I have an incredibly lucky life, and some days it feels like it's almost to good to be true. I sit here and ponder my life, what I have (and by that I don't mean material possessions), how I got to where I am, and the future lined up for me.
For a long time, through my teenage years and early twenties I let life live me, I was a victim to the world around me. I felt like nothing was in my control, I didn't have choices, I just had chores, obligations; and society had certain expectations of me, which I would bend my will to for fear of being 'weird' or disliked.
I don't know when it changed, but sitting here now, I have sense that I can make ANYTHING in my life that I want, happen. Granted not everything happens as quickly as I would like, but ultimately all of my dreams and wishes are coming true. Oddly though, a few things I have thought that I always wanted, now that I can make it happen, seem less important, or off the radar all together.
If I think about the current run down, I like my job, in fact I like it a lot now it has changed, and I am comfortable in my work place. Tony is the best thing to happen to me EVER. I love my house and my little garden, I think I could be content forever amongst my tomatoes and beetroots. I have more friends than I care to count, and not just acquaintances, but really great genuine friends.
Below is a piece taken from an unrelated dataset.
Computed values

Crystal & Space group & Case & Functional & Result \\
\hline
Ge₄Si₃C & Pm, monoclinic & -2.4% biaxial strain in the (100) plane & SG4 & electronic DOS in a window of about ±0.2 eV centered on the Fermi energy 0.192 states/eV per atom; ΔE vs. the undeformed cell 11.85 meV atom⁻¹; average in-plane stress (tensile positive) -4.113 GPa \\
CuAuRhY & Pmmm, orthorhombic & on the lattice of YRhAuAg & optB88-vdW & electronic DOS in a window of about ±0.2 eV centered on the Fermi energy 0.164 states/eV per atom; average band velocity magnitude at EF 6.674 10⁵ m/s \\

My family are amazing, I live in a wonderful country, I have the most loving little doggie, and well the world in my oyster.
All this does however lead me to think if everything is so great all the time, will the lack of contrast, lead to unhappiness? By that I mean you can't enjoy the ups without the down to compare them to. I like to think not, and if life gets me down, I'll just go do something about it.
Here are some of the things that spin me out:
*This time last year there was no way we could afford to buy a house, I thought we'd be 5+ years away
*When we got the house I thought we'd be sooo poor, but with two very generous interest rate cuts we're saving a bomb, and living comfortably
* I didn't think we could afford to get married any time soon, but now we're making it happen
* I didn't think I'd be very good at gardening, but my garden looks amazing, I even inspired Steve to grow some veg!
*I thought I'd be about 40 by the time we could do the kids thing, now we're talking about trying as soon as we're married
*I thought my job wouldn't get better and I'd leave after a year, but a new job was offered to me out of the blue
Life just astounds me, and I've never been so content and so lacking the need to want.